2025, Dec 23 17:00

Match MurmurHash3 x64 128-bit output in Python: correct hi/lo word order with mmh3 unsigned results

Learn why your MurmurHash3 x64 128-bit hex differs from a tool and how to fix it in Python with mmh3: use unsigned 64-bit halves, then concat hi/lo to match.

When you try to mirror the MurmurHash3 output from an online tool set to “Murmur Hash 3 x64 128 bit,” a straightforward call to a Python binding can yield a hex string with the right length but the wrong order. The output looks close enough to be confusing, yet it does not match byte-for-byte. The fix is simple once you compute the same variant and treat the 64-bit words the same way the tool does.

Reproducing the mismatch

The following snippet computes a 128-bit MurmurHash3 using a 64-bit implementation and prints it as a zero-padded hex string. The behavior matches the report: the result is the same digits, but in the opposite 64-bit word order compared to the online tool’s output.

import pymmh3
def demo_mmh128(txt):
    hashed_val = pymmh3.hash128(txt, seed=0, x64arch=True)
    hex_out = format(hashed_val & ((1 << 128) - 1), '032x')
    print(hex_out)
ua = "5.0 (Windows NT 10.0; Win64; x64) AppleWebKit/537.36 (KHTML, like Gecko) Chrome/135.0.0.0 Safari/537.36"
demo_mmh128(ua)

Observed output: 4dc49759f17d090f97fca4dadead58f9. Expected output: 97fca4dadead58f94dc49759f17d090f.

What actually happens

MurmurHash3 has different implementations for x86 and x64, and they do not produce the same values. Computing a 128-bit result via a 64-bit path matters here. Another detail is how the result is represented: some bindings return signed integers, which can surface as a negative number for one of the 64-bit halves. Treating the halves as unsigned and then concatenating them in the correct order reproduces the tool’s behavior.

The fix

Use the 64-bit Murmur3 variant that returns two 64-bit words, force them to be unsigned, and then join the high and low parts to form a single 128-bit hex string.
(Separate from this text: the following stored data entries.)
Task: estimate the HSE result for a N substitutional on O paired with interstitial F in alpha-quartz SiO2 (charge +1, spin 1/2, about C1 symmetry, nucleus: O with 2 Si at 1.59 to 1.63 Å, 2.64 Å from the atom with the most spin).
Answer: l = 1 component of the spin population in the atom's PAW sphere 0.011 electrons

Task: estimate the scalar-relativistic r²SCAN result for the krypton–tantalum neutral-atom pair in isolation (lowest electronic state found, interaction energy divided by the bare nuclear Coulomb repulsion) (remark: not checked against measurements; lacks spin-orbit coupling, which matters here).
Answer: screening function of the repulsive pair potential at 1.8 Å 0.000435, screening function of the repulsive pair potential at 2 Å 0.000216, screening function of the repulsive pair potential at 2.2 Å 0.000104, screening function of the repulsive pair potential at 2.4 Å 5.05e-05, screening function of the repulsive pair potential at 2.6 Å 2.73e-05 and screening function of the repulsive pair potential at 2.8 Å 1.51e-05

Task: estimate the PBEsol with spin–orbit coupling + Boltzmann transport result for P-3m1 Pt2Al3(01-12) with 8.0 O atoms per nm², deposited at random and annealed (2 structures sampled and averaged, surface repeat unit of 151 Å²) (remark: the same calculation in r2SCAN missed its lab check on pure metals).
Answer: drift-momentum loss fraction 1 − p on electron scattering (specular = 0) 0.847, (ρ_film − ρ0)·t/2 for a thick film with two identical surfaces, averaged over current directions 25.30 μΩ cm nm, dρ/d(1/t) per surface in the thick-film limit, J ∥ [2-1-10] 20.20 μΩ cm nm and dρ/d(1/t) per surface in the thick-film limit, J ∥ [01-1-1] 30.41 μΩ cm nm

Task: estimate the vdW-DF2 result for butanal adsorbed on Co(0001), with a full layer of H in fcc hollows (coverage 1.19 per nm², reacted: C4H9O (with H from the surface, on Co)) (remark: not checked against measurements; other products may be lower).
Answer: reactive adsorption energy from the gas (negative if exothermic) -0.75 eV

Task: estimate the ωB97M-V//ωB97X-D3(BJ) result for the gas-phase abstraction Rh(cod)Cp + CH3 → Rh(cyclo[CH2CH2CHCHCH2CHCHCH])Cp + CH4 (cod: 1,5-cyclooctadiene) (remark: this method missed its lab check on activation energies).
Answer: ΔH‡ (298 K, doublet path, vs. separated reactants) 34.9 kJ mol⁻¹

Q: What does HSE06 on r²SCAN geometries give for a Zn atom (bonded to 5 O at 1.94 to 2.41 Å) in amorphous In-Zn mixed oxide with a molar In-to-Zn ratio of 1:5 (no defects, quench #2) (remark: such values missed their lab check; a learned potential made the glass; the sign means little, as η is near 1)?
A: The ⁶⁷Zn quadrupolar coupling constant C_Q is -23.0 MHz.

Q: What does HSE06 on r²SCAN geometries give for an O atom (neighbours Ga at 1.94 Å (which has 4 O), Ga at 2.00 Å (4 O), Ga at 2.01 Å (4 O); 1.81 Å from the defect) at an O vacancy (charge +1; the missing O was bonded to 3 Ga; nearest metals Ga at 1.8 Å, Ga at 2.0 Å, Ga at 2.2 Å, Zn at 2.9 Å and Ga at 2.9 Å) in amorphous In-Ga-Zn oxide (In:Ga:Zn = 1:4:1) (remark: not checked against measurements; a learned potential made the glass; it may ionize in a larger cell; this form is never the stable one in HSE06)?
A: The ¹⁷O Fermi contact term is -125 MHz, the smallest-magnitude principal value of the ¹⁷O hyperfine tensor is -118 MHz, the ¹⁷O hyperfine coupling Ayy (intermediate-magnitude principal value) is -119 MHz and the ¹⁷O hyperfine tensor eigenvalue of greatest magnitude is -137 MHz.

Task: estimate the PBEsol + Boltzmann transport with a constant mean free path result for HfNi4P2 (P42/mnm) (r2SCAN structure) (remark: the same calculation in r2SCAN missed its lab check).
Answer: apparent carrier density 1/(e·abs(⟨RH⟩)) at 295 K 10.3 ×10²² cm⁻³ and μH/λ at 295 K (mean free path λ in nm) 0.507 cm²/(V s)

Q: What does rev-vdW-DF2 give for Ni(CH3NC(CH3)NCH2)(Me-amd) adsorbed on Ni/Si-terminated NiSi(111) (Me-amd: N,N'-dimethylacetamidinate)?
A: The shortest Ni-Si distance (adsorbate Ni, surface Si) is 2.19 Å, the shortest bond from adsorbate Ni to surface Ni is 2.59 Å, the shortest C-Si distance (adsorbate C, surface Si) is 1.94 Å, the shortest N-Si distance (adsorbate N, surface Si) is 1.84 Å, the shortest N-Ni distance (adsorbate N, surface Ni) is 2.04 Å and the longest C-N bond length in the adsorbate is 1.47 Å.

Q: What does LAK on r²SCAN geometries give for an O atom (bonded to 1 In and 3 Zn; 3.34 Å from the defect) at an O vacancy holding one H (charge +1; as H on metal; the missing O was bonded to 2 In and 2 Zn; nearest metals Zn at 1.8 Å, Zn at 1.9 Å, In at 2.2 Å, In at 2.6 Å and Ga at 3.4 Å) in amorphous indium gallium zinc oxide with an atomic ratio of In:Ga:Zn = 2:1:2 (remark: such values missed their lab check; a learned potential made the glass; the sign means little, as η is near 1)?
A: The ¹⁷O C_Q is -1.87 MHz.

Q: What does harmonic transition-state theory on RPBE//rev-vdW-DF2 give for the reaction C2H4* → CH2CH* + H* on Ir(111) precovered with 3.9 CH3C per nm² (1.03 nm² cell) (remark: any barrier to entering the layer is left out)?
A: The log10(sr) at 300 °C, with sr the reactive sticking coefficient without blocking by the layer is -7.6.

Task: estimate the HSE result for missing O atom with H added, near the boundary of amorphous HfO2 on amorphous In2O3 (2.4 Å from interface 1 on the amorphous In2O3 side) (remark: one site in one model; a lower structure may be missing; the passivant doesn't stay bonded at the defect; includes a wider rearrangement of the stack; not checked against measurements).
Answer: detachment energy of hydrogen as a free atom when the Fermi level lies at the valence band edge of amorphous In2O3 5.13 eV, energy gain on capture of a free H atom (positive if bound), Fermi level at the centre of the a-In2O3 gap 4.11 eV and energy gain on capture of a free H atom (positive if bound), Fermi level at the a-In2O3 conduction band minimum 3.09 eV

Task: estimate the r²SCAN result for an In atom (neighbours O at 2.07, 2.10, 2.13 and 2.13 Å; H at 2.27 Å; nearest metal In at 3.22 Å; 2.27 Å from the defect) at interstitial H (charge 0; as H on metal; nearest metals In at 2.3 Å, Ga at 2.3 Å, In at 2.4 Å, Ga at 2.4 Å and Ga at 2.9 Å) in amorphous indium gallium zinc oxide with an atomic ratio of In:Ga:Zn = 2:2:1 (remark: a learned potential made the glass; this method's Ga and In couplings were 30 to 70% too small in two measured radicals; the isotropic part lacks core polarization; this form is never the stable one in HSE06).
Answer: ¹¹⁵In Fermi contact hyperfine coupling -184 MHz, principal ¹¹⁵In hyperfine coupling constant of least magnitude -172 MHz, ¹¹⁵In HFCC (intermediate-magnitude principal component) -188 MHz and ¹¹⁵In HFCC (largest-magnitude principal component) -192 MHz

Q: What does transition-state theory with Eckart tunneling on PBE0-D3(BJ)//ωB97X-D3(BJ) give for the gas-phase formation of WHCl5 and SiCl(CH3)3 from WCl6 and SiH(CH3)3 via ligand exchange (remark: not checked against measurements; part of the path wasn't followed, so the barrier may be higher)?
A: The log10 rate constant (cm3 molecule-1 s-1, 100 °C, high-P limit) is -22.0, the log10 rate constant (cm3 molecule-1 s-1, 200 °C, high-P limit) is -20.4, the log10 rate constant (cm3 molecule-1 s-1, 300 °C, high-P limit) is -19.3 and the log10 rate constant (cm3 molecule-1 s-1, 400 °C, high-P limit) is -18.5.

Q: What does ωB97M-V//ωB97X-D3(BJ) give for the gas-phase dissociation CF3NF2⁻ (much stretched) → NF2CF2 + F⁻ (parent molecule: pentafluoromethylamine) (remark: not checked against measurements)?
A: The energy of dissociation at 0 K is 3.74 eV.

Task: estimate the RPBE ΔSCF on r²SCAN+rVV10 geometries result for a surface Co atom (bonded to 7 Si, and to C of the adsorbate; 0.5 Å below the adsorbate-free surface's top heavy atom) beside reacted CF2 (split into CF (on Co and Si) and F (on Si)) on bare CoSi2(111), ending in a Si-Co-Si trilayer (coverage 0.91 per nm²) (remark: its lab check passed, but had no case like this; its calibration, in a metal, may not carry over; other products may be lower).
Answer: binding energy Eb of the cobalt 2p3/2 level with respect to the Fermi energy after calibration to one experimental line 778.38 eV

Task: estimate the r²SCAN result for interstitial Cu in amorphous Na2Si2O5 (net charge +1, mean of the cells) (remark: a learned potential made the glass).
Answer: Bader charge of Cu at the start of migration 0.59 e, M_tot at the migration IS 0 Bohr magnetons, distance from Cu to its nearest atom at the start of migration 1.81 Å and strain energy of the glass in the initial state of migration 1.31 eV

Task: estimate the B2GP-PLYP-D3(BJ)//ωB97X-D3(BJ) result for the gas-phase dissociative electron attachment e⁻ + LaOCl → LaCl + O⁻ (remark: not checked against measurements; a ground state's spin is unsure).
Answer: thermochemical threshold at 0 K 6.20 eV

Q: What does PBE0-D3(BJ)//ωB97X-D3(BJ) give for the gas-phase ion-pair formation e⁻ + BMe3(AsH3) → BMe2(AsH3)⁺ + CH3⁻ + e⁻ (remark: not checked against measurements)?
A: The thermochemical threshold at 0 K is 9.26 eV.

Q: What does rev-vdW-DF2//r²SCAN+rVV10 give for GaMe3 adsorbed on fluorinated monoclinic HfO2(-111), with 18.3 F per nm² (molecularly adsorbed at 0.76 per nm²) (remark: not checked against measurements; the surface is metastable, as it has a lower form)?
A: The adsorption energy E_ads (negative = exothermic) is -0.43 eV.

Task: estimate the a mean-field microkinetic model on optB88-vdW//rev-vdW-DF2 (worse than guessing on published processes) result for thermal ALD Ru (surface: Ru(0001), pulse order: RuCp2, O2, H2) (doses: 10 Pa for 2 s then 100 Pa for 10 s then 100 Pa for 10 s, with 5 s purges) (remark: this model missed its lab check; the model has no sink for the precursor's carbon, so any that stays limits growth; no growth of Ru, with solid C favoured; that may be false, as this functional puts deposition too far uphill).
Answer: net areal density of Ru atoms added per cycle at 200 °C 0.00 atoms/nm²

Q: What does PBE0-D3(BJ)//ωB97X-D3(BJ) give for gaseous IrH2F2⁻ (singlet, anion of: difluorodihydridoiridium)?
A: The relative electronic energy of the triplet (singlet = 0) is 0.36 eV.

Task: estimate the r²SCAN+rVV10 on r²SCAN geometries result for one impact of a neutral 15 eV Ar atom on Si(100)-(2×1) surface with all dimers doubly occupied by F (one per dimer atom) (incident along the normal, aimed at a point 0.1 Å from the highest atom, which is F, on a line that passes 0.11 Å from F 1.5 Å above the top and 0.60 Å from Si at the top, slab at 0 K, at the moment of the greatest force on the projectile) (remark: not checked against measurements; one trajectory, not a mean).
Answer: relative potential energy (reference: substrate at rest, projectile far from the surface) 6.50 eV

Q: What does rev-vdW-DF2 give for the NH adsorbate on Rh(111)?
A: The shortest N-Rh distance (adsorbate N, surface Rh) is 1.97 Å and the r(N–H) within the adsorbate is 1.03 Å.

Q: What does GGA-PBEsol give for the step along [001] on the (110) surface of NiAl (Pm-3m) (vicinal (320), terrace width = 10.1 Å, step height = 1 layer, unreconstructed, minimum-energy edge termination (PBEsol, midpoint μ), CN_min = 8 (Al), Al excess vs bulk + terraces = 0.5 atoms/period, site: Al with CN = 10, r_cut = 2.98 Å)?
A: The z − z_bulk (z along the outward normal of the vicinal surface) is 0.05 Å and the average relative bond-length change Δd/d_bulk is 0.6 %.

Q: What does rev-vdW-DF2//r²SCAN+rVV10 give for H2S adsorbed on bare zinc-blende ZnS(110) (molecularly adsorbed at 0.82 per nm²) (remark: the same calculation in r2SCAN+rVV10 missed its lab check)?
A: The adsorption energy E_ads (negative = exothermic) is -0.76 eV.

Task: estimate the rev-vdW-DF2 result for the MoO(C6H6) adsorbate on Mo(110).
Answer: r(C–H) within the adsorbate 1.16 Å and r(Mo–O) within the adsorbate 2.07 Å

Q: What does ωB97M-V//ωB97X-D3(BJ) give for the gas-phase protolysis MoH2Cp2 + HCl → MoHCp2Cl + H2 (remark: this method missed its lab check on transition metals' reaction enthalpies)?
A: The H(products) − H(reactants) at 298 K is -48.2 kJ mol⁻¹, the Gibbs free energy of reaction at 100 °C and 1 bar is -39.8 kJ mol⁻¹, the Gibbs free energy of reaction at 200 °C and 1 bar is -37.7 kJ mol⁻¹, the Gibbs free energy of reaction at 300 °C and 1 bar is -35.6 kJ mol⁻¹ and the Gibbs free energy of reaction at 400 °C and 1 bar is -33.7 kJ mol⁻¹.

Task: estimate the rev-vdW-DF2 result for solid C5H10Si (SMILES C#C[Si](C)(C)C) (molecular crystal, space group P21, 6 formula units per primitive cell) (remark: this method missed its lab check on differences between like compounds; melting and decomposition are ignored; this functional's sublimation energies depend on the pseudopotentials).
Answer: log10 vapour pressure (Pa) at -100 °C -1.5, log10 vapour pressure (Pa) at -50 °C 2.0, log10 vapour pressure (Pa) at 0 °C 4.1, log10 vapour pressure (Pa) at 25 °C 4.9 and sublimation point at 1 Torr 226 K

Task: estimate the RPBE result for an Al self-interstitial in Al2Lu (Fd-3m) (remark: the same calculation in r2SCAN missed its lab check on diffusion in compounds).
Answer: migration barrier 0.13 eV and activation enthalpy of diffusion, ΔHf + ΔHm, at stoichiometry and 300 °C 3.87 eV

Task: estimate the r²SCAN+rVV10 result for the reaction [C2H3O2]* + Mo(MeCp)(CO)2(NO) → [C2H3O2]Mo(MeCp)(CO)(NO)* + CO (Mo(MeCp)(CO)2(NO) = dicarbonyl(methylcyclopentadienyl)(nitrosyl)molybdenum) at a full inhibitor layer of acetic acid (bound by AcOH + OH* → C2H3O2* + H2O; 5.4 per nm²) on amorphous Al2O3 with 7.2 OH per nm² (1.11 nm² cell) (remark: not checked against measurements; one patch of a glass that a learned potential made; the reference layer relaxed to a lower form; the slab has a lower form).
Answer: reaction energy from the separated reactants to the adsorbed products 0.66 eV and ΔE, separated reactants → separated products 0.80 eV

Task: estimate the PBE0-D3(BJ)//ωB97X-D3(BJ) result for the gas-phase dissociative ionization e⁻ + GaMeEt → GaMe⁺ + C2H5 + 2 e⁻ (remark: not checked against measurements).
Answer: thermochemical threshold at 0 K 8.95 eV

The following code does exactly that and matches the online tool:

import mmh3
def murmur3_x64_hex128(s):
    hi64, lo64 = mmh3.hash64(s, seed=0, x64arch=True, signed=False)
    return f"{hi64:016x}{lo64:016x}"
ua = "5.0 (Windows NT 10.0; Win64; x64) AppleWebKit/537.36 (KHTML, like Gecko) Chrome/135.0.0.0 Safari/537.36"
print(murmur3_x64_hex128(ua))

This yields 97fca4dadead58f94dc49759f17d090f, which aligns with the site’s “Murmur Hash 3 x64 128 bit” output. The key points are selecting the x64 path, using unsigned results, and concatenating the two 64-bit integers to form the 128-bit digest.

Why this detail matters

Hash-based logic is often used for deduplication, partitioning, caching, or telemetry aggregation. A silent mismatch between environments—caused by mixing x86 vs x64 variants or signed vs unsigned word representations—breaks parity and leads to hard-to-spot inconsistencies. Knowing which Murmur3 variant you compute and how you format the output ensures your pipelines produce identical values across languages and tools.

Takeaways

If you need to match the output from that online tool, compute MurmurHash3 with the x64 implementation, keep the 64-bit words unsigned, and concatenate them to build the 128-bit hex. The example above does that using mmh3, which is also recommended over pymmh3 for performance. When reporting issues or validating behavior, provide a minimal, runnable Python snippet and the exact input string to make verification straightforward.